§ ACTIVITY: From the records that follow, copy every line that contains the word "oxide".

§ Stored items:
************
Within r2SCAN, Nb4Ta3C2N5 in No. 160 (P = 8 GPa) is found to have a volume of 10.7 Å³/atom.

Within r2SCAN-L, CaPdO3 (calcium palladium oxide) in No. 194 is found to have a volume of 12.7 Å³/atom.

Within r2SCAN, ZrAu8 intermetallic in No. 139 is found to have a volume of 18.0 Å³/atom.

TcK2FCl5 in No. 107 was studied in r2SCAN, where its volume equals 24.7 Å³/atom.

Sc2ZnSb4 (scandium zinc antimonide) in No. 115 ((001) in-plane biaxial strain of +1.6%) was studied in vdW-DF2, where its volume equals 27.6 Å³/atom.

InVO4 (indium vanadium oxide) in No. 88 was studied in r2SCAN, where its volume equals 11.0 Å³/atom. As measured, InVO4 (Cmcm) has a volume of 13.53 Å³/atom (diffraction).

Within r2SCAN+D3(BJ), ZrW3S6Te2 in No. 44 (uniaxial strain ∥ [001]: -1%) is found to have a volume of 20.8 Å³/atom.

Within PBEsol, RbErS2 in R-3m (at 6 GPa) is found to have a volume of 23.5 Å³/atom. When RbErS2 (R-3m) at ambient pressure is measured, the volume is 26.67 Å³/atom (293 K, diffraction).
************
§ YOUR RESPONSE:
Within r2SCAN-L, CaPdO3 (calcium palladium oxide) in No. 194 is found to have a volume of 12.7 Å³/atom.
InVO4 (indium vanadium oxide) in No. 88 was studied in r2SCAN, where its volume equals 11.0 Å³/atom. As measured, InVO4 (Cmcm) has a volume of 13.53 Å³/atom (diffraction).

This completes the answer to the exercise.